"The best music comes from people jamming and seeing what happens. The same should be true of theatre..."
Director Jaz Woodcock-Stewart, founder of experimental company Antler, on staging Sami Ibrahim's new play Multiple Casualty Incident at the Yard Theatre. Plus: three shows to see next week.
Hello, and welcome to The Crush Bar, a newsletter about theatre written by Fergus Morgan.
This is the free, Friday issue, which usually contains a Q&A with an exciting theatremaker or an essay on a theatre-related topic. This week, there is an interview with director Jaz Woodcock-Stewart, whose production of Sami Ibrahim’s Multiple Casualty Incident is currently running at the Yard Theatre.

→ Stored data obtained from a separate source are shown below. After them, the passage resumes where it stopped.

Simulation summary

When Ba4MgPu3O12 (C2/m, #12) is calculated with r²SCAN+U, the volume is 15.9 Å3/atom.

We ran r²SCAN on LuFe4Ge2 (P42/mnm) and found that its volume is 14.8 Å3/atom.

We ran r²SCAN on Pt9AgSn2 (P4/mmm) and found that its volume is 16.1 Å3/atom.

When NaP4N7 (Pmn2_1, #31) is calculated with r²SCAN, the volume is 11.5 Å3/atom.

When Ca5In2 (Ibam, #72) is calculated with r²SCAN, the volume is 33.2 Å3/atom.

We ran r²SCAN on TiNb5Co6 (Immm) and found that its volume is 14.4 Å3/atom.

We ran r²SCAN+U on LiPbCrO4 (Imma, #74) and found that its volume is 12.2 Å3/atom.

We ran r²SCAN+rVV10 on HoTeI (Pmmn, #59) and found that its volume is 37.4 Å3/atom.

We ran r²SCAN+U on K2CoCr4O14·2H2O (P-1, #2) and found that its volume is 13.4 Å3/atom.

When TiPdZn6 (Amm2, #38) is calculated with r²SCAN, the volume is 14.3 Å3/atom.

We ran r²SCAN+U on K2ScV3F12 (R-3m, #166) and found that its volume is 16.2 Å3/atom.

When Hf5FeSb3 (P-62m, #189) is calculated with r²SCAN, the volume is 20.2 Å3/atom.

We ran r²SCAN on Sc2Rh12P7 (P-6, #174) and found that its volume is 14.1 Å3/atom.

When CaAu8Al2 (C2/m, #12) is calculated with r²SCAN, the volume is 18.4 Å3/atom.

We ran r²SCAN on Ca2Ir2In3Al (Cm, #8) and found that its volume is 21.7 Å3/atom.

We ran r²SCAN on Y6In3Al (P2_1/m, #11) and found that its volume is 27.2 Å3/atom.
Al2GdPd5 (100) (No. 139) by r2SCAN -> surface energy 1.60 J/m²
As2BaCa2O8 (No. 148) by HSE06 -> electronic permittivity 3.10, lowest optical vibration at Γ 79 cm⁻¹, highest vibration at Γ, with the longitudinal shift 915 cm⁻¹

Calculated properties

compound & symmetry & functional & shear modulus G [GPa] & Young's modulus of elasticity [GPa] \\
\hline
Cd$_2$O$_4$Ti & #55 & r²SCAN & 54 & 145 \\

Simulation summary

Compound  Symmetry  Functional  Remark  Energy of mixing ΔE_mix (reference states: Zr2TiGe2 and Nb2TiGe2, both in space group P4/mbm) [meV/atom]
orthorhombic Ti2NbZr3Ge4  Amm2  TPSS  doubtful: it includes the strain energy of another functional's geometry  6.004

After that, there are your usual three show recommendations for next week: one in Stratford, one in Manchester and one in Scotland.
In case you missed it, here is Tuesday’s issue of Shouts And Murmurs, which is a weekly round-up of the most interesting reviews, interviews and articles about theatre elsewhere. This one contains a bit about the revolving door at DCMS; a look at the reviews of Testmatch, The Other Boleyn Girl, The Legend Of Ned Ludd and more; and some more links to click, including a brilliant essay by French writer Edouard Louis on theatrical adaptation.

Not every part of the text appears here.